Piasa is holding an auction dedicated to drawings, old paintings, furniture and decorative arts. The sale will take place on September 21, 2022 and features an important XIXth century ormolu mounted and marbles chimney-piece, commissioned by the Prince Bibesco for his hôtel particulier.
Georges Bibesco, Charles Le Cœur and Auguste Renoir
Georges Bibesco (1834-1902) came from one of the most prominent families in Romania. His father, Prince George Demetere Bibesco, was elected Prince in 1843, before abdicating in 1848, following the Romanian insurrection. The young prince, sent to Paris at a very early age, had Victor Duruy (1811-1894) as his tutor. Duruy was Minister of Public Instruction under the Second Empire from 1863 to 1869, and a great friend of Charles le Coeur. The two men had met at the Château de Menars, home of Princess Valentine de Caraman-Chimay (1839-1914) who later became the wife of Prince Georges Bibesco.
Charles Le Cœur, who graduated from the Beaux-Arts de Paris in 1856, was appointed government architect thanks to his proximity to Victor Duruy. As such, he designed the main high schools in Paris, such as the Condorcet and Louis-le-Grand schools, as well as the architecture of the Vichy casino.
At the end of the 1860s, a close relationship was established between Charles Le Cœur and Renoir thanks to the friendship that the painter had with the Le Cœur family. Charles Le Cœur became one of Renoir's first patrons, as shown by the portrait of the architect in the Musée d'Orsay.
L’hôtel particulier du 22, Avenue de La Tour-Maubourg
In 1868, during a stay in Algeria, Prince Georges Bibesco commissioned Charles Le Coeur to build a hôtel particulier. The project was "a residence for a bachelor lord, including a large space for reception rooms". He placed this residence in the tradition of 18th century hôtels particuliers, influenced at the time by the "eclecticism" in vogue at the end of the 19th century.
In 1869, Prince Georges Bibesco bought a parcel of land at 22, boulevard de la Tour Maubourg and construction began in 1869. The hotel was delivered at the beginning of 1872.
Renoir was involved in the project from the beginning, delivering ceiling designs in 1868.
Renoir's only collaboration with Le Cœur was for the large fencing room, which Georges Bibesco had chosen to dedicate to the heraldic evocation of his family.

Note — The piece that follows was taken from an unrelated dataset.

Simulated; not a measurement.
{"formula": "Ca2NpS4", "space_group": "Pbam", "property": "relaxed structure and formation energy", "method": {"name": "r²SCAN", "program": "dft", "known_error": "On compounds of Pa to Cm in our tests, with or without rVV10, it missed over 50 measured formation enthalpies by 0.07 to 0.08 eV per atom and 147 volumes by 2.2% on average."}, "notes": ["A learned potential took the relaxation's first steps, and DFT finished it. No distortion of lower symmetry was looked for, except any that an order of spins or orbitals brings, so the crystal may be unstable against one.", "The values with spin–orbit coupling rest on a further run, with no atom moved and the spins started along c. All the others leave it out. With Pa to Cm we haven't tested the coupling's effect on the formation energy against measurement, and it can differ much between functionals and between programs.", "The hull is built from a list of measured and predicted phases of these elements, in the same method. Most of those were relaxed by a learned potential and then loosely by DFT, which in a few left the potential's cell as it was.", "In our tests the cohesive energies of Th to Cm missed by up to 1 eV per atom.", "A label such as S1 counts that element's sites, in the structure's order.", "The formation energy is relative to fcc Ca, α-Np and orthorhombic S₈.", "Our list of phases has no other structure of this formula, so none was compared.", "A partly filled 5f shell has several states in r²SCAN, and a calculation can end in one that is up to 0.1 eV per atom above the lowest, with another gap and another ranking of the magnetic orders.", "The moments on neptunium are the spins alone, without the orbital moment, which opposes the spin and is usually as large or larger. The real moments on neptunium, and their order, may be quite different, or they may vanish.", "Neptunium has no stable isotope, so this crystal is radioactive.", "r²SCAN can choose the wrong magnetic order, or give one to a crystal that really has none."], "caution": "Some of these results are doubtful; see the notes after them.", "values": {"formation_energy_eV_per_atom": -2.162, "energy_above_hull_meV_per_atom": 53, "cohesive_energy_eV_per_atom": 5.07, "band_gap_eV": 0.79, "gap_is_direct": true, "least_direct_gap_eV": 0.79, "density_g_per_cm3": 4.33, "volume_Å3_per_atom": 24.4, "magnetic_order": "ferromagnetic", "kind_of_order_is_decided_in_this_method": false, "net_moment_μB_per_formula_unit": 3.0, "formation_energy_with_spin_orbit_eV_per_atom": -2.185, "band_gap_with_spin_orbit_eV": 1.06, "dimensions_of_bonding": 3, "is_polar": false, "nearest_neighbours_Å": {"Np–S": 2.66, "Ca–S": 2.85}, "neighbours": {"Ca": "7 S (6 at 2.85 to 2.97 and 1 at 3.44 Å)", "Np": "6 S (2 at 2.66 and 4 at 2.73 Å) [NpS₆ octahedron, angles 84 to 96°]", "S1": "2 Np at 2.73 Å and 3 Ca (1 at 2.91, 1 at 2.97 and 1 at 3.44 Å)", "S2": "1 Np at 2.66 Å and 4 Ca (2 at 2.85 and 2 at 2.86 Å)"}, "shortest_distances_of_other_pairs_Å": {"Ca–Ca": 3.86}, "lowest_mixture_of_other_formulas": [{"formula": "CaS", "space_group": "Fm-3m", "share_of_atoms": 0.571, "formation_energy_eV_per_atom": -2.461, "structure_is_from": "the Materials Project"}, {"formula": "Np3S5", "space_group": "Pnma", "share_of_atoms": 0.286, "formation_energy_eV_per_atom": -2.105, "structure_is_from": "the Materials Project"}, {"formula": "NpS3", "space_group": "P2_1/m", "share_of_atoms": 0.143, "formation_energy_eV_per_atom": -1.451, "structure_is_by_analogy": true}], "energy_above_that_mixture_meV_per_atom": 53}, "structure": {"cell": {"a": 7.033, "b": 11.957, "c": 4.062}, "sites": [["Ca", "4g", 0.0874, 0.3164, 0], ["Np", "2b", 0, 0, 0.5], ["S", "4g", 0.2476, 0.045, 0], ["S", "4h", 0.13, 0.7912, 0.5]], "relaxed_in": "r²SCAN", "before_relaxation": {"source": "a calculated one from the Alexandria database", "space_group": "Pbam", "cell": {"a": 7.037, "b": 11.879, "c": 4.08}, "sites": [["Ca", "4g", 0.0859, 0.3161, 0], ["Np", "2b", 0, 0, 0.5], ["S", "4g", 0.2429, 0.0438, 0], ["S", "4h", 0.1338, 0.7908, 0.5]]}}, "notes_on_the_results": {"notes": ["Through its 7 S, Ca shares faces with 2 Ca, edges with 3 Ca and 4 Np, and corners with 6 Ca and 2 Np. Through its 6 S, Np shares edges with 8 Ca and 2 Np, and corners with 4 Ca.", "The magnetic order is undecided, since the lowest states are too close to rank with confidence.", "The gap depends on the order: in r²SCAN and on the same k-points, another state, with opposed spins and no net moment, has a gap that is 0.12 eV wider.", "The band gap is direct, at the zone-boundary point k = (0, 0, 0.5). Both edges of the gap belong to the majority spin. r²SCAN puts the filled 5f levels of neptunium too high and the empty ones too low, so the real gap may be much wider than r²SCAN's. Here k is in the reciprocal axes of the conventional cell."]}, "run_times": {"relaxation_and_ground_state": ["The learned potential PET-OMat, first guess at the structure, which DFT may not use (14 atoms): 10 s on 4 vCPUs (AMD EPYC).", "r²SCAN single point, 9 runs: from 27 s (14 atoms, 36 k-points, light settings) to 3.1 min (28 atoms, 18 k-points, spin-polarised, light settings) on 4 vCPUs (Intel Xeon), summing to 12 min.", "r²SCAN single point, 10 runs (spin-polarised): from 20 s (28 atoms, 24 k-points, light settings) to 2.1 min (56 atoms, 16 k-points, light settings) on 16 vCPUs (Intel Xeon), summing to 9.0 min.", "r²SCAN relaxation (14 atoms, 60 k-points, spin-polarised, 7 steps): 1.8 min on 16 vCPUs (Intel Xeon).", "r²SCAN single point with band energies, 4 runs (14 atoms, spin-polarised): from 35 s (36 k-points, bands at 17 k-points) to 77 s (112 k-points, bands at 96 k-points) on 16 vCPUs (Intel Xeon), summing to 3.4 min.", "r²SCAN+SOC single point with band energies, 2 runs (14 atoms, 36 k-points): 3.5 min (bands at 17 k-points) and 11 min (with a search for the band edges over many further k-points) on 16 vCPUs (Intel Xeon).", "Together these used 8.4 vCPU-hours."]}}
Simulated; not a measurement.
{"formula": "C10H16Br2N2O2S", "space_group": "P-1", "property": "effective masses", "method": {"name": "r²SCAN+rVV10 without spin–orbit coupling or phonons, as the bare bands' conductivity masses, averaged over each edge's carriers at 300 K", "program": "The DFT code and BoltzTraP2 26.3.1"}, "notes": ["A carrier's mass is the harmonic mean over directions.", "The distance to the next band is the least at one k-point, among the states within 0.1 eV of the edge.", "A density-of-states mass gives the effective density of states at 300 K, and can lie under the conductivity mass where a band isn't parabolic.", "Values are capped at 50 mₑ. A heavier mass is only rough, and the interpolation's noise can make it far too light.", "Coordinates of k are in the reciprocal axes of the conventional cell.", "The remaining notes are on the crystal's structure and ground state.", "In a crystal of molecules, the gap in r²SCAN+rVV10 was typically 35 to 45% narrower than by G₀W₀ in our tests."], "caution": "Some of these results are doubtful; see the notes after them.", "values": {"electron_mass_mₑ": 28, "electron_masses_by_direction_mₑ": {"at 15° from [111]": 15, "at 23° from [1−1−1]": 32, "at 10° from [01−1]": "over 50"}, "electron_density_of_states_mass_mₑ": 12, "effective_density_of_conduction_states_at_300_K_per_cm3": 1.1e+21, "conduction_bottom_at": "zone-boundary point k = (0, 0.5, 0.5)", "distance_to_the_next_conduction_band_eV": 0.0, "hole_mass_mₑ": 40, "hole_masses_by_direction_mₑ": {"at 14° from [1−10]": 25, "at 10° from [110]": 43, "at 14° from the normal to the ab plane": "over 50"}, "hole_density_of_states_mass_mₑ": 18, "effective_density_of_valence_states_at_300_K_per_cm3": 1.9e+21, "valence_top_at": "zone-boundary point k = (0, 0.5, 0.5)", "distance_to_the_next_valence_band_eV": 0.0}, "structure": {"cell": {"a": 7.161, "b": 9.379, "c": 10.036, "alpha": 87.11, "beta": 75.67, "gamma": 82.54}, "sites": [["C", "2i", 0.0547, 0.1927, 0.1703], ["C", "2i", 0.1285, 0.8354, 0.5924], ["C", "2i", 0.147, 0.3, 0.2306], ["C", "2i", 0.1782, 0.6753, 0.5569], ["C", "2i", 0.1791, 0.5079, 0.8091], ["C", "2i", 0.2149, 0.8229, 0.114], ["C", "2i", 0.2174, 0.9444, 0.791], ["C", "2i", 0.2611, 0.692, 0.0258], ["C", "2i", 0.3623, 0.5755, 0.8086], ["C", "2i", 0.3877, 0.8413, 0.819], ["H", "2i", 0.002, 0.8777, 0.5535], ["H", "2i", 0.0762, 0.8155, 0.1873], ["H", "2i", 0.0724, 0.5225, 0.9068], ["H", "2i", 0.1335, 0.9982, 0.8841], ["H", "2i", 0.1415, 0.6571, 0.4604], ["H", "2i", 0.2165, 0.2563, 0.3122], ["H", "2i", 0.2158, 0.9262, 0.0606], ["H", "2i", 0.2464, 0.3538, 0.1503], ["H", "2i", 0.2175, 0.3929, 0.7914], ["H", "2i", 0.2506, 0.8913, 0.5384], ["H", "2i", 0.2714, 0.0266, 0.7154], ["H", "2i", 0.3313, 0.6363, 0.5462], ["H", "2i", 0.447, 0.5976, 0.7052], ["H", "2i", 0.4517, 0.4933, 0.8543], ["H", "2i", 0.4658, 0.8952, 0.8785], ["H", "2i", 0.4885, 0.812, 0.7209], ["O", "2i", 0.1031, 0.1682, 0.0462], ["O", "2i", 0.2306, 0.5732, 0.0799], ["N", "2i", 0.0889, 0.866, 0.7386], ["N", "2i", 0.331, 0.7067, 0.8885], ["S", "2i", 0.0364, 0.5613, 0.682], ["Br", "2i", 0.3057, 0.2625, 0.5386], ["Br", "2i", 0.4062, 0.8146, 0.2262]], "relaxed_in": "r²SCAN+rVV10", "starting_structure": "a measured one from the Crystallography Open Database"}, "ground_state": {"method": "r²SCAN+rVV10", "program": "dft", "energy_above_hull_meV_per_atom": 224, "magnetic_order": "none"}, "notes_on_the_results": {"notes": ["Electrons, whose edge lies at the zone-boundary point k = (0, 0.5, 0.5): 15.1 mₑ at 15° from [111], 32.0 at 23° from [1−1−1] and 120 at 10° from [01−1], with a harmonic mean of 28.4. Their density-of-states mass, with all bands and valleys, is 12.1 mₑ. At the edge's own wavevector, the next band lies 0.11 eV higher. Among the states within 0.1 eV of the edge, that vertical distance falls to zero.", "Holes, whose edge lies at the zone-boundary point k = (0, 0.5, 0.5): 24.7 mₑ at 14° from [1−10], 42.8 at 10° from [110] and 83 at 14° from the normal to the ab plane, with a harmonic mean of 39.5. Their density-of-states mass, with all bands and valleys, is 17.7 mₑ. At the edge's own wavevector, the next band lies 0.04 eV lower. Among the states within 0.1 eV of the edge, that vertical distance falls to zero.", "A check of the slopes at some points suggests that the interpolation makes the holes about 12% too heavy."], "on_the_method": {"known_error": "We have no test on crystals of molecules or on bands as narrow as its electrons' and holes', whose masses depend strongly on the functional, and whose real carriers often hop as small polarons."}}, "run_times": {"this_property": ["r²SCAN+rVV10 single point with band energies, 5 runs (66 atoms, 18 k-points): from 18 s (bands at 46 k-points) to 2.5 min (bands at 320 k-points) on 16 vCPUs, summing to 5.2 min.", "BoltzTraP2, band interpolation and Boltzmann transport (66 atoms, 12 bands, 184 irreducible k-points): 6 s on 4 vCPUs (AMD EPYC).", "Together these used 84 vCPU-minutes."]}}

The ceiling, as shown in a watercolour by Charles Le Coeur in the Musée d'Orsay, was painted with all the Bibesco family emblems.

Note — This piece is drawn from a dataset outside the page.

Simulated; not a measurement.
{"formula": "Y2TiPt4Si3", "space_group": "P-4m2", "property": "orbital make-up of the electronic states", "method": {"name": "r²SCAN, with Löwdin's projections of the states", "program": "our DFT code", "known_error": "In our tests on 61 crystals, our DFT code and VASP agreed within 0.05 eV on a centre and 1 point on a share nine times in ten, but another choice of orbitals often changes a share by 10 to 60% of itself, and typically moves a centre by 0.1 eV, or by 0.3 for an early metal's d and 0.7 for a metal's p."}, "notes": ["Our DFT code projects the states on free atoms' orbitals, made orthogonal by Löwdin's method, and our own script averages over energy, so counts and shares are approximate.", "A shell's centre is the mean energy of the middle 80% of its filled states, over all its element's atoms, and its marks are the means around their 10% and 90% points. Its count includes its share of the bonds, so a formally empty shell has one too.", "Energies are from the Fermi level, and states are counted down to −12 eV, or −17 for Y 4d, Ti 3d and Si 3p. A shell may have gaps between its marks, so its centre is a mean and needn't be a level. Weight in a distant band can pull a mark far out, and the centre too.", "Densities of states are of both spins, and are converged to about 5%, except beside narrow peaks and in dips. Those at the Fermi level are averaged over about 0.1 eV, so beside a steep edge they take in its tail.", "The rest of the states lies in shells that aren't named, such as most elements' outer s, or in no orbital, as between the atoms. Most metals' empty p shells aren't projected on, so their neighbours' counts and shares take in part of that weight.", "The d shell of Y is wide enough to take in part of the neighbours' states, so its weight in the filled states and at the Fermi level can be too high.", "These states are calculated without spin–orbit coupling, which would split Pt 5d."], "caution": "The crystal's structure or ground state is in some doubt; see the notes after the results.", "values": {"filled_shells": {"Y 4d": {"electrons_per_atom": 2.1, "centre_eV": -2.75, "lower_mark_eV": -7.5, "upper_mark_eV": -0.2}, "Ti 3d": {"electrons_per_atom": 2.9, "centre_eV": -2.24, "lower_mark_eV": -5.4, "upper_mark_eV": -0.2}, "Pt 5d": {"electrons_per_atom": 8.9, "centre_eV": -4.41, "lower_mark_eV": -6.2, "upper_mark_eV": -2.4}, "Si 3p": {"electrons_per_atom": 3.0, "centre_eV": -4.01, "lower_mark_eV": -6.7, "upper_mark_eV": -0.7}}, "states_at_the_fermi_level_per_eV_per_atom": 0.75, "mean_states_per_eV_per_atom_in_ranges_from_the_fermi_level": {"−1.5 to 0 eV": 0.54, "−0.3 to 0 eV": 0.78, "0 to 0.3 eV": 0.55, "0 to 1.5 eV": 0.43}, "shares_at_the_fermi_level_percent": {"Pt 5d": 27, "Y 4d": 23, "Ti 3d": 19, "Si 3p": 18, "the rest": 13}, "states_at_the_fermi_level_per_eV_per_atom_of_its_element": {"Y 4d": 0.85, "Ti 3d": 1.4, "Pt 5d": 0.51, "Si 3p": 0.44}}, "structure": {"cell": {"a": 4.097, "c": 10.48}, "sites": [["Y", "2g", 0, 0.5, 0.2602], ["Ti", "1a", 0, 0, 0], ["Pt", "1c", 0.5, 0.5, 0.5], ["Pt", "1d", 0, 0, 0.5], ["Pt", "2g", 0, 0.5, 0.8596], ["Si", "1b", 0.5, 0.5, 0], ["Si", "2g", 0, 0.5, 0.6348]], "relaxed_in": "r²SCAN", "starting_structure": "a calculated one from the Alexandria database"}, "ground_state": {"method": "r²SCAN", "program": "our DFT code", "energy_above_hull_meV_per_atom": 59, "magnetic_order": "antiferromagnetic", "kind_of_order_is_decided_in_this_method": false}, "notes_on_the_results": {"notes": ["Within 1.5 eV of the Fermi level the density of states, per eV and atom and averaged over about 0.1 eV, is highest (0.80) at −0.15 eV. It stays above half of that from −1.93 to +0.47 eV, which reaches beyond those 1.5 eV. Within 1.5 eV of the Fermi level it is lowest (0.20) at +0.90 eV.", "The remaining notes are on the crystal's structure and ground state.", "The magnetic order is undecided, since the lowest states are too close to rank with confidence. DFT often gives a metal weak moments that the real one lacks, so this one's may not be real.", "Spin–orbit coupling takes the ground state's largest spin moment from 0.29 to 0.16 μB."]}, "run_times": {"this_property": ["Our DFT code, r²SCAN single point with density of states (20 atoms, 243 k-points, 1,024-point k-mesh for the density of states, spin-polarised): 1.7 min on 16 vCPUs (AMD EPYC)."]}}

The subject of our chimney piece, painted by Renoir, was the emblem created at the end of the 17th century by Constantin Bassaraba Brancovan, who was beheaded by the Turks with his four sons in 1714 and which was: "d’azur, au chevalier romain au naturel monté sur un cheval d’argent et tenant une épée d’argent qui supporte de sa pointe une tête de Maure, le tour terrassé de sinople". This subject, in one of the most important rooms of the house, exalted chivalrous virtues and was also a portrait of an ancestor and a heraldic support. The chimneypiece is decorated with the Bibesco emblem and the prince's cipher, which are two intertwined Gs. However, Renoir softens the subject with two female nudes in the foreground, inspired by the decoration of the War Room in Versailles by Coysevox.
This room, with its fireplace, its painted decor, and the exceptional materials used, was the highlight of the armoury, as desired by the prince himself.
After the 1870 war, the hotel was extended by Prince Georges Bibesco, who added new stables in 1874. In 1875, his marriage to Princess Valentine de Caraman-Chimay, a young German divorcee, caused a scandal. Ostracized by the high society of the time, Prince Georges had to give his hotel to his elder brother, Prince Grégoire Bibesco (1827-1886), father of the poet Anna de Noailles, who was born in this hôtel particulier in 1876.
The hotel was finally sold in 1877 to Princess Constantin Radziwill née Louise Blanc, the wealthy heiress of Edmond Blanc, founder of the sea baths company, and mother of Prince Leon Radziwill.
According to Le Coeur, this was his best private project, and the only one he ever showed to the public in an exhibition at the Société des Amis des Arts in Pau in 1873.
Today, the building has been demolished and replaced by a contemporary construction.